Judiciary Committee Sends Sessions’ Mass Transit Protection Legislation To Senate Floor

Thursday, April 21, 2005

WASHINGTON – The Senate Judiciary Committee today approved and sent to the floor legislation authored by U.S. Sen. Jeff Sessions (R-AL) that would close loopholes and toughen penalties for terrorist activities involving mass transportation systems.

“Thirty-two million times a day people board public transportation systems,” Sessions said. “When they board the subway to commute to work, take Amtrak or a cruise ship, they should do so with the comfort of knowing our laws are fully adequate to deter and punish anyone who would attack them.”

Senate Majority Leader Bill Frist of Tennessee included Sessions’ proposal in his leadership package of priority legislation for the 109th Congress.

Sessions introduced similar legislation last year, following the terrorist train bombings in Madrid that killed nearly 200 people. Sessions chaired a Senate Judiciary Committee hearing on his bill last year. At that time the Department of Justice, the Department of Transportation and the Federal Railroad Administration endorsed the proposal.

Sessions’ bill, the Railroad Carriers and Mass Transportation Act of 2005, consolidates and eliminates inconsistencies in two prior laws. One is the Wrecking Trains Statute, enacted in 1948. The second is the Mass Transportation Anti-Terrorism Statute, enacted as part of the USA Patriot Act.

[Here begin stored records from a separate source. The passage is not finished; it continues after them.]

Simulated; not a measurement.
{"formula": "Nb2B3", "space_group": "Cmcm", "property": "dilute substitutional solute", "of": {"solute": "Cu"}, "method": {"name": "r²SCAN supercell, relaxed in a fixed cell and corrected for its strain", "program": "dft", "known_error": "In pure non-magnetic metals, plain r²SCAN missed 22 measured heats of solution by 0.13 eV on average and up to 0.5, 32 changes of volume by 0.6 Å³ and up to 3.8, with transition metals' the worst, and 18 bindings with a vacancy by 0.07 eV and up to 0.2, and all three heats at saturation were 0.3 to 0.7 eV too high; no compound was checked."}, "notes": ["One atom of Cu took the place of one of B or Nb in a supercell of 90 atoms that repeats every 9.4 Å, and the atoms were relaxed in the fixed cell. Each of five unlike sites was calculated.", "An element's sites are numbered in the order in which the structure lists them."], "structure": {"cell": {"a": 3.308, "b": 19.487, "c": 3.128}, "sites": [["Nb", "4c", 0, 0.0689, 0.25], ["Nb", "4c", 0, 0.7975, 0.25], ["B", "4c", 0, 0.3844, 0.25], ["B", "4c", 0, 0.477, 0.25], ["B", "4c", 0, 0.6652, 0.25]], "relaxed_in": "r²SCAN", "starting_structure": "a calculated one from the Materials Project"}, "values": {"replaces": "B", "site": ["B", "4c", 0, 0.477, 0.25], "heat_of_solution_from_its_element_eV": 1.09, "chemical_potential_of_the_replaced_atom_for_that_heat_from_its_element_eV": -0.56, "heat_of_solution_at_saturation_eV": 1.09, "change_of_volume_Å3_per_solute_atom": 7.7}, "ground_state": {"method": "r²SCAN", "program": "dft", "energy_above_hull_meV_per_atom": 0, "magnetic_order": "none"}, "notes_on_the_results": {"notes": ["Its heat of solution on B2 is 1.09 eV, counted from fcc Cu (space group Fm-3m). That is for the growth of the host that favours the solute most, with a chemical potential, counted from the element at 0 K, of −0.56 eV for B, in equilibrium with solid Nb₃B₄ from the Materials Project. The heat would be 1.45 eV on B1, 1.51 eV on Nb2, 1.56 eV on B3 and 1.93 eV on Nb1, in the growth that favours each. So those differences needn't be site preferences. The Cu prefers the site of B2 to that of Nb2 by 0.61 eV where the host is grown poorest in B, and the site of B2 to that of Nb2 by 0.29 eV where it is poorest in Nb. None of the compounds of Cu that were calculated would form first in that growth, so the heat at saturation is the same. The higher the heat at saturation, the less dissolves.", "With the Cu on B2, relaxing moves the nearest atoms: 3 B by 0.14 Å outwards. The Cu stays on the site, and as nearest neighbours has 3 B at 1.94 Å. By the cell's stress and the host's bulk modulus, each atom of Cu would swell the crystal by 7.7 Å³, or 76% of a mean atom's volume. For the fixed cell's strain, 0.04 eV has been taken off its energy there. For a large misfit, larger cells changed the heats by up to 0.2 eV in our three tests, and may change them by more. The Cu has next to no moment.", "On B1 the Cu would change the volume by +7.7 Å³, and has 3 B at 1.91 to 1.98 Å. On Nb2 it would change the volume by −3.2 Å³, and has 7 B at 2.30 to 2.71 Å. On B3 it would change the volume by +7.5 Å³, and has 2 B at 1.97 Å. On Nb1 it would change the volume by −1.2 Å³, and has 12 B at 2.24 to 2.69 Å.", "No site between the atoms was calculated. Each cell was relaxed again after the Cu had been pushed 0.3 Å off its place, so that no symmetry could hold it. That gained no more than 0.02 eV. A lower form may still have been missed. Zero-point motion and the entropy of vibrations are left out."]}, "run_times": {"this_property": ["Choice of a supercell: 3 s on 16 vCPUs (AMD EPYC).", "r²SCAN single point, 13 runs: from 18 s (10 atoms, 1,296 k-points) to 1.9 min (90 atoms, 144 k-points) on 16 vCPUs (AMD EPYC), summing to 14 min.", "r²SCAN relaxation in a fixed cell, 15 runs (90 atoms, 16 k-points): from 25 s (6 steps) to 76 s (8 steps) on 16 vCPUs (AMD EPYC), summing to 9.8 min.", "Together these used 6.3 vCPU-hours.", "Its runs, timed or not, include those on the perfect crystal, but not any shared ones behind its elements' energies and its competing phases."]}}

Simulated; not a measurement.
{"formula": "Y2MgGe2", "space_group": "P4/mbm", "property": "phonon-limited electrical resistivity", "method": {"name": "Harmonic phonons and their coupling to the electrons by linear response in r²SCAN, without spin–orbit coupling, and then the Boltzmann equation, whose result our own script scales to the converged plasma energy", "program": "dft", "known_error": "In our tests it gave 0.35 to 1.6 times the measured resistivities of 37 compounds, and typically 0.85 times."}, "notes": ["The mesh of phonons stands for a supercell 13 Å wide. The electrons' smearing of 0.4 eV, with which the phonons were calculated, can hide a weak charge-density wave. For the sums over the Fermi surface, the phonons and their coupling were interpolated onto a much denser mesh.", "The resistivity that is given without an axis is the inverse of the conductivity's mean over directions, the mean free path is a mean too, and the plasma energy a root mean square.", "In our tests on 20 superconductors, λ in r²SCAN was typically 1.5 times the value inferred from experiment."], "caution": "Some of these results are doubtful; see the notes after them.", "values": {"resistivity_300K_microohm_cm": 33, "resistivity_by_axis_300K_microohm_cm": {"a": 41, "c": 24}, "resistivity_rise_300K_percent_per_K": 0.37, "resistivity_77K_microohm_cm": 4.7, "resistivity_of_8nm_wire_along_best_of_three_axes_300K_microohm_cm": 39, "current_weighted_mean_free_path_300K_nm": 11, "drude_lifetime_300K_fs": 21, "electronic_thermal_conductivity_by_wiedemann_franz_300K_W_per_m_K": 22, "plasma_energy_eV": 2.7, "plasma_energy_by_axis_eV": {"a": 2.3, "c": 3.3}, "root_mean_square_fermi_speed_1e6_m_per_s": 0.51, "states_of_both_spins_at_fermi_level_per_eV_per_atom": 0.24, "electron_phonon_coupling_lambda": 0.19, "transport_electron_phonon_coupling": 0.21, "phonon_energy_below_which_half_of_the_transport_coupling_lies_meV": 19, "phonon_energy_below_which_half_of_the_resistivity_at_77K_lies_meV": 17}, "structure": {"cell": {"a": 7.264, "c": 4.242}, "sites": [["Y", "4g", 0.1781, 0.6781, 0], ["Mg", "2b", 0, 0, 0.5], ["Ge", "4h", 0.3775, 0.8775, 0.5]], "relaxed_in": "r²SCAN", "starting_structure": "a calculated one from the Materials Project"}, "ground_state": {"method": "r²SCAN", "program": "dft", "energy_above_hull_meV_per_atom": 0, "magnetic_order": "none"}, "notes_on_the_results": {"notes": ["The density of states is averaged over much less than 0.1 eV, and a mean over that range differs from it.", "In μΩ cm, the resistivity is 1207 times the transport coupling, λ_tr, over the square of the plasma energy in eV, times 0.95 for how fully 300 K excites the phonons, and times 0.99 for the rest: the current favours the states that scatter least, and the bands change within kT of the Fermi level. The rise with temperature and the value at 77 K are by Ziman's formula, which at 77 K lay 10 to 80% above the full Boltzmann equation in our tests.", "The wire is a square one along c, the best of three directions at right angles, whose walls scatter every electron diffusely. Wires in other directions may differ: in our two tests on cubic metals, they gave up to 7% more in NiAl, and about twice as much in ReO₃.", "The mean free path isn't scaled to the converged plasma energy, and its convergence with the mesh for the Fermi surface wasn't checked. With an eighth of the points on the mesh for the Fermi surface, the resistivity comes out 1% lower, and changes by up to 2% along single directions, and the wire's differs by under 1%. The full mesh's density of states is within 3% of the converged one. The phonons' own mesh wasn't refined. At q = (0.5, 0, 0) and q = (0.5, 0, 0.5) in the reciprocal axes of the cell that is given, where a distortion would double the primitive cell, the phonons are merely interpolated, so an instability there could be missed."]}, "run_times": {"this_property": ["r²SCAN single point, 2 runs (10 atoms): 7 s (48 k-points) and 14 s (384 k-points) on 4 vCPUs.", "r²SCAN relaxation (10 atoms, 225 k-points, 3 steps): 6 s on 16 vCPUs (AMD EPYC).", "r²SCAN DFPT electron–phonon coupling with its ground state, Boltzmann resistivity and Eliashberg equations (10 atoms, 64 k-points, 8-point q-mesh, 1,728-point fine k- and q-mesh): 24 min on 32 vCPUs (AMD EPYC).", "Together these used 13 vCPU-hours."]}}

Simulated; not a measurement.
{"formula": "BaHBr", "space_group": "P4/nmm", "property": "Seebeck coefficient against doping and temperature", "of": {"carriers": "electrons"}, "method": {"name": "Boltzmann equation at a constant relaxation time, on r²SCAN's bands with spin–orbit coupling and without rVV10", "program": "The DFT code and BoltzTraP2 26.3.1", "known_error": "In our only tests with gaps over 1 eV in r²SCAN, on three oxides and TiCoSb, whose gaps reach 2.2 eV, it fell short of all 14 measured coefficients, typically by a third."}, "notes": ["BoltzTraP2 interpolated the bands from 90 k-points that symmetry leaves distinct, and misses further points near the edges by about 1 meV.", "Each mass is that of one parabolic band with as many electrons and the same conductivity or Seebeck coefficient.", "The values without an axis are for grains of all orientations side by side.", "While one sign of carrier conducts, the coefficient depends on how the relaxation time changes with energy, and not on its length. The second set of values has scattering in proportion to the density of states, which in doped crystals missed measurements by more, nearly always falling short, and sometimes had the wrong sign.", "The highest power factor is sought among the dopings of 10¹⁷ to 10²¹ per cm³ that give the coefficient the carriers' own sign, and leave the Fermi level within 0.5 eV of the gap.", "Doping only moves the Fermi level in the static crystal's bands, which is crude at 10²¹ per cm³. Phonon drag and polarons are left out, and whether the crystal can be so doped or so heated isn't calculated.", "The remaining notes are on the crystal's structure and ground state.", "The gap in r²SCAN+rVV10 is typically 20 to 30% too narrow, by our tests."], "caution": "Some of these results are doubtful; see the notes after them.", "values": {"net_doping_per_cm3": [1e+18, 1e+19, 1e+20, 1e+21], "seebeck_coefficient_microvolt_per_K": {"300 K": [-414, -222, -73, null], "600 K": [-504, -308, -132, null], "900 K": [-557, -360, -175, null]}, "seebeck_coefficient_with_scattering_by_density_of_states_microvolt_per_K": {"300 K": [-365, -179, -48, null], "600 K": [-456, -261, -94, null], "900 K": [-507, -311, -131, null]}, "seebeck_coefficient_by_axis_microvolt_per_K": {"a": {"300 K": [-414, -223, -74, null], "600 K": [-505, -309, -133, null], "900 K": [-559, -362, -177, null]}, "c": {"300 K": [-412, -221, -71, null], "600 K": [-500, -304, -127, null], "900 K": [-550, -352, -165, null]}}, "conductivity_over_relaxation_time_1e18_per_ohm_m_s": {"300 K": [0.054, 0.54, 5.2, null], "600 K": [0.053, 0.52, 5.1, null], "900 K": [0.051, 0.51, 5.0, null]}, "conductivity_over_relaxation_time_by_axis_1e18_per_ohm_m_s": {"a": {"300 K": [0.063, 0.63, 6.2, null], "600 K": [0.062, 0.62, 6.1, null], "900 K": [0.061, 0.61, 6.0, null]}, "c": {"300 K": [0.035, 0.34, 3.3, null], "600 K": [0.033, 0.33, 3.2, null], "900 K": [0.032, 0.31, 3.0, null]}}, "fermi_level_above_the_conduction_band_bottom_eV": {"300 K": [-0.06, 0.01, 0.14, null], "600 K": [-0.17, -0.05, 0.12, null], "900 K": [-0.31, -0.12, 0.1, null]}, "conductivity_mass_in_electron_masses": {"300 K": [0.52, 0.53, 0.54, null], "600 K": [0.54, 0.54, 0.55, null], "900 K": [0.55, 0.55, 0.56, null]}, "seebeck_mass_in_electron_masses": {"300 K": [0.54, 0.54, 0.54, null], "600 K": [0.54, 0.54, 0.55, null], "900 K": [0.55, 0.55, 0.55, null]}, "highest_power_factor_over_relaxation_time_1e10_W_per_m_K2_s": {"300 K": 3.2, "600 K": 8.9, "900 K": 16}, "doping_at_that_power_factor_per_cm3": {"300 K": 4e+19, "600 K": 1e+20, "900 K": 2e+20}, "seebeck_coefficient_at_that_power_factor_microvolt_per_K": {"300 K": -130, "600 K": -132, "900 K": -137}, "gap_of_these_bands_eV": 3.47}, "structure": {"origin_choice": 2, "cell": {"a": 4.52, "c": 7.32}, "sites": [["Ba", "2c", 0.25, 0.25, 0.1943], ["H", "2a", 0.75, 0.25, 0], ["Br", "2c", 0.25, 0.25, 0.6568]], "relaxed_in": "r²SCAN+rVV10", "starting_structure": "a measured one from the Crystallography Open Database"}, "ground_state": {"method": "r²SCAN+rVV10", "program": "dft", "energy_above_hull_meV_per_atom": 0, "magnetic_order": "none"}, "notes_on_the_results": {"notes": ["The bands have a gap of 3.47 eV, against a gap of 3.49 eV without spin–orbit coupling.", "Within 0.3 eV of their bottom, the conduction bands have minima at Z (one valley). Valleys with a barrier of under 15 meV between them count as one.", "A null Seebeck coefficient at one doping is where the Fermi level would lie over 0.5 eV beyond the gap, which wasn't calculated."]}, "run_times": {"this_property": ["r²SCAN single point, 2 runs (6 atoms): 4 s (64 k-points) and 6 s (256 k-points) on 4 vCPUs (AMD EPYC).", "r²SCAN single point with band energies, 2 runs (6 atoms, 64 k-points): 5 s (bands at 18 k-points) and 6 s (bands at 63 k-points) on 4 vCPUs (AMD EPYC).", "r²SCAN+SOC single point with band energies, 2 runs (6 atoms, 64 k-points): 5 s (bands at 56 k-points) and 6 s (bands at 39 k-points) on 16 vCPUs (AMD EPYC).", "r²SCAN+SOC single point with band energies (6 atoms, 64 k-points, bands at 23 k-points): 11 s on 4 vCPUs (AMD EPYC).", "BoltzTraP2, band interpolation and Boltzmann transport (6 atoms, 5 bands, 90 irreducible k-points): 4 s on 4 vCPUs (AMD EPYC).", "BoltzTraP2, band interpolation and search for valleys (6 atoms, 5 bands, 90 irreducible k-points): 2 s on 4 vCPUs (AMD EPYC).", "Together these used 5.5 vCPU-minutes."]}}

These two laws provide different penalties for the same terrorist acts directed at mass transportation vehicles, leaving prosecutors with the difficult job of determining which statute they should apply when a terrorist is apprehended. For example, if a terrorist disables a train by setting fire to it, and the death of a passenger results, the Wrecking Trains statute authorizes prosecutors to seek the death penalty, while the Mass Transportation Anti-Terrorism Statute provides only for life imprisonment.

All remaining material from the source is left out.